That is when only writing to it or just reading from it. It can do both at the same time for most of the time, theoretically 7/8ths of the time. Once developers map their data accesses to take advantage of that efficiency you will see some fine performance. Whether or not it's 1080p/60fps is another story and whether or not that level of performance is an issue is yet another story.
 
plz move* sorry long story but wrong thread

I'm curious if anyone out there thinks if the esram peak was still only 109GB/s what impact that might have on some of the games currently released. Though I suspect for many of the games already released if it was only 109 it wouldn't impact IQ or fps too much.

Is it possible that 1st and 2nd wave of games were given this number (pre 2013) and many games built around it? Impossible to prove or disprove though. I would think the number wouldn't matter for developers, they'd do whatever it takes to get things working, with the caveat of not breaking what they already made.
 
Is it possible that 1st and 2nd wave of games were given this number (pre 2013) and many games built around it? Impossible to prove or disprove though. I would think the number wouldn't matter for developers, they'd do whatever it takes to get things working, with the caveat of not breaking what they already made.

This is probably the number they were given, IIRC in the Eurogamer article on the ESRAM 'bump' they noted that it was only with final silicon they were able to properly profile the peak bandwidth available. Of course others with more expertise than me have looked askance at that explanation but if we take them at face value then yes at least the first wave of games will have been designed with the 109GB/s number in mind. That being said I haven't seen too many devs point to what it is about ESRAM (or the GPU) that might be the bottleneck there has been speculation it's the capacity, bandwidth or a combination but in truth it more probably depends on the particular s/w design.

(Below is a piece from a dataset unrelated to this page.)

located saddle, and a higher one may lie there. One of its bonds parts where no saddle was located, so its saddle is that of another stage. In r²SCAN+rVV10 its products lie 1.81 eV above that top, which can matter more to its rate. In r²SCAN+rVV10 that rate is 10^-10.0 s⁻¹. Its cell is the wider one. The face has rearranged under the bound molecule, in that 2 of its W–C and 1 of its W–N bonds parted. The binding includes that, and no barrier to it was searched for. The top of C₆H₆N* + H₂O → aniline + OH* lies on the way to a state in which the co-reactant is still whole. So it's the barrier to reaching that state, and not that of the co-reactant's own splitting.", "r²SCAN+rVV10": 2.4, "rev-vdW-DF2": 2.14, "optB88-vdW": 1.83}, {"member": "NH₃ [ammonia]", "note": "C₆H₆N* + NH₃ → aniline + NH₂*. A stretch of its way has no located saddle, and a higher one may lie there. In r²SCAN+rVV10 its products lie 1.92 eV above that top, which can matter more to its rate. In r²SCAN+rVV10 that rate is 10^-11.1 s⁻¹. Its cell is the wider one.", "r²SCAN+rVV10": 2.5, "rev-vdW-DF2": 2.24, "optB88-vdW": 1.99}], "agreement": {"margin": 0.05, "all methods": {"on_each_member's_sign": {"agree": 3, "disagree": 0}, "on_each_pair's_order": {"agree": 3, "disagree": 0}}, "rev-vdW-DF2 against r²SCAN+rVV10": {"on_each_member's_sign": {"agree": 3, "disagree": 0}, "on_each_pair's_order": {"agree": 3, "disagree": 0}, "mean_difference": -0.323, "mean_absolute_difference_as_percent_of_the_mean_size": 12.4, "mean_absolute_difference_in_changes_between_members_as_percent_of_their_mean_size": 35.8}, "optB88-vdW against r²SCAN+rVV10": {"on_each_member's_sign": {"agree": 3, "disagree": 0}, "on_each_pair's_order": {"agree": 3, "disagree": 0}, "mean_difference": -0.593, "mean_absolute_difference_as_percent_of_the_mean_size": 22.7, "mean_absolute_difference_in_changes_between_members_as_percent_of_their_mean_size": 35.8}}}]}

TL;DR Probably but we don't know what specific aspect of ESRAM is responsible for any performance drop vs. PS4 or if ESRAM has anything to do with it all (instead of say DDR3 or the lower SPU count).
 
Is it possible that 1st and 2nd wave of games were given this number (pre 2013) and many games built around it?
Not only possible, but provable! VGLeaks documentation was a leak of the developer documentation given to developers. Everything in VGLeaks is exactly what devs were told. 104.2 GB/s (it got upclocked).
 
Not only possible, but provable!
^^^
LOL. I'm not sure why I've been chuckling at your comments lately, but you are on a roll.

Shocking amount of information they have on that site on the insides of the X1 pre-release as well. I'm left to wonder which launch titles made full use of DDR3 and little use of ESRAM now. Not that it matters, but I'm very curious to know how inflexible some renderers are, or if the time constraint to figure out all of that is just too much. Likely the latter, as MJP said in another thread, why throw away good code?

I'm inclined to agree with him. Wow that's crazy disparity though. PS4 was a solid launch in that regard.
 
The ESRAM isn't that inflexible, and the first two phases default in the most probable heavy bandwidth consumers, which means decent utilization is at least likely.
Making little use of it would mean trying to run a little below the PS4 on ~70GB of memory bandwidth for demanding titles. It's not that bad.
 
The ESRAM isn't that inflexible, and the first two phases default in the most probable heavy bandwidth consumers, which means decent utilization is at least likely.
Making little use of it would mean trying to run a little below the PS4 on ~70GB of memory bandwidth for demanding titles. It's not that bad.

~70GB of bandwidth sounds bad, are you saying it isn't?

Also, in your view, how much ESRAM would have been 'enough'? (i.e. where swapping render targets wouldn't be necessary and first gen titles wouldn't have suffered so much?)